Two of the girls, Mimmi and Rönkkö, work in a smoothie bar at the mall. They are also friends in school. Mimmi (Aamu Milonoff) has dark hair, broad cheeks, an insolent smirk and, as teachers used to say, “an attitude problem.”
For example, Mimmi doesn’t really care about field hockey practice and when a teammate calls her out for her indifferent play, she takes her stick gives the girl a resounding whack across the ankle.
Rönkkö (Eleonoora Kauhanen) has blond curls and an overbite. She gets along with everyone, but she has a different kind of issue. She can’t have an orgasm when she has sex, so she’s convinced “there’s something wrong with me” rather than, say, with the teenaged boys with whom she is having sex, but that doesn’t stop her from still trying.
Mimmi has better luck with sex when she meets up with Emma (Linnea Leino), a willowy, competitive figure skater. Emma has led a sheltered, competition-focused life and, after a passionate night, falls hard for her first love.
Mimmi is reluctant to be pinned down and, cruelly, hits on guys in front of the besotted Emma. The sociology tendency of the film can get a bit in the way. Mimmi’s bad-ass personality is explained by her self-absorbed mom, who has a new family.
Rönkkö, meanwhile, is doggedly in her search of the Big O. When she decides to ask a boy for what she wants in a bedroom at a party, he complains that “Reading out a manual for your genitals isn’t exactly a turn-on,” before heading back to join his friends. (Not a book guy, apparently.)
With another promisingly sweetly passive boy, she gets drunk, scares the guy with her attempts to sound worldly about sex, and then pukes on his chest. He’s sweet about it but the moment has passed, and she starts to think maybe she needs to take things a little more gradually.
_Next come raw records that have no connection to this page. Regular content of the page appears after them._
ZrRh₂Pt (space group Ama2) was studied in ML-r2SCAN, where its plasma frequency equals 4.69 eV.

monolayer BiOBr on Sn(101) was studied in ML-r2SCAN+rVV10, where its rigid work of separation equals 0.26 J m-2.

the junction between KTaₓNb₁₋ₓO₃ (x = 0.5) and BaTiO₃, coherently strained to (001)-oriented LaAl₀.₅Ga₀.₅O₃ was studied in an ML model of a dielectric-dependent hybrid + SOC (remark: this method failed a lab check), where its conduction-band edge of BaTiO₃ above that of KTa₀.₅Nb₀.₅O₃ equals 0.31 eV.

Within ML-r2SCAN, a (010) slab of Ca₂CrWO₈ (space group P2/c) is found to have a ΔE_NH₃* (r2SCAN) of -1.09 eV.

Within an ML model of the study of a defect (r2SCAN+rVV10, against HSE06's band edges), the point defect N_Se in Sn₄SeS₃ (space group P2/m) (remark: further charges may be stable) is found to have an energy of formation of the defect with the Fermi energy at the gap centre, in the growth limit that favours it of 1.73 eV.

Within ML-r2SCAN, CdTi on amorphous HfO2 with 4.5 O/nm² between them (remark: a learned potential made the glass; this method failed a lab check) is found to have an effective work function of 3.74 eV.

Within ML-r2SCAN+rVV10, Cd(0001) on Mg2SiO4(100) (olivine structure) (remark: this method failed a lab check) is found to have an interfacial work of separation of 0.69 J m-2.

Ni₅Cu₂(CO₃)(SeO₄)₃(OH)₆ (space group Pmn2₁) was studied in ML-r2SCAN+rVV10, where its electron effective mass equals 12.2 m_0.

Within ML-r2SCAN, the interface between YPd₃ and AlN(0001̄) is found to have a γ_int of 1.68 J m-2.

HfZr₆Zn₃N₃ (space group Fd3̄m) was studied in ML-r2SCAN, where its electron-phonon resistivity at 300 K equals 115 μΩ-cm.

BaSr7Si8O24 (space group Pm-3m) was studied in ML-r2SCANh, where its high-frequency dielectric constant ε∞ equals 3.53.

O vacancy in Fe2CaPtO6 (space group P21/c) was studied in ML-HSE06 (remark: further charges may be stable), where its trap level Et − Ev (+/0) equals 1.02 eV.

the junction between Si₁₋ₓGeₓ (x = 0.8125) and Si₁₋ₓGeₓ (x = 0.21875), coherently strained to (110)-oriented Ge was studied in ML-HSE06 + SOC (remark: this method failed a lab check), where its valence-band edge of Si₀.₁₈₇₅Ge₀.₈₁₂₅ above that of Si₀.₇₈₁₂₅Ge₀.₂₁₈₇₅ equals 0.33 eV.

the junction between InₓGa₁₋ₓAs (x = 0.8125) and InₓGa₁₋ₓP (x = 0.0625), coherently strained to (110)-oriented GaSb was studied in ML-HSE06 + SOC (remark: this method failed a lab check), where its valence-band edge of In₀.₈₁₂₅Ga₀.₁₈₇₅As above that of In₀.₀₆₂₅Ga₀.₉₃₇₅P equals -0.04 eV.

Within ML-r2SCAN, the (20-1) surface of FeCa(O2)2 (space group C2/m) is found to have an ionization potential (IP) of 5.88 eV.

The (10-13) surface of Mg2Ni3Cu (space group P-3m1) was studied in ML-r2SCAN, where its vacuum work function equals 4.13 eV.

Within ML-r2SCAN, La₅Cu₅O₁₃ (space group P2/m) is found to have a predicted VBM–CBM gap of 0.00 eV.

A (101̄4) slab of Nb₂Fe₃Ir (space group R3̄m) was studied in ML-r2SCAN, where its E_surf equals 2.69 J m-2.

amorphous Hf0.7Zn0.3O1.7 on GaN was studied in ML-r2SCAN with hybrid band edges (remark: a learned potential made the glass; this method failed a lab check), where its conduction band discontinuity (Hf₀.₇Zn₀.₃O₁.₇ minus GaN) equals 1.50 eV.

Within ML-G0W0 with spin-orbit coupling, MgAl2SiSb4 (space group Cc) is found to have a predicted VBM–CBM gap of 1.44 eV.

Sr₃S₄I₂ (space group C2/m) was studied in ML-r2SCAN+rVV10, where its heat of formation equals -1.74 eV per atom.

Within ML-r2SCAN, a Zn₃Nb/HfO₂ stack (remark: a learned potential made the glass; this method failed a lab check) is found to have an effective work function of 3.81 eV.

amorphous Si83Y17 oxynitride with 14% N was studied in an ML model of a learned potential, where its ρ equals 2.85 g cm⁻³.

Ti₃Ni₄Ge₄ (space group Immm) was studied in ML-r2SCAN, where its predicted VBM–CBM gap equals 0.00 eV.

The best action in the film though, is not between the sheets or on the film’s filler dance club scenes, but at the smoothie bar, where Rönkkö and Mimmi — who are both smart and funny — compare notes, offer each other each other advice and solace about the same old issues for a new generation. As Shakespeare almost said, the course of true love never did run smoothie.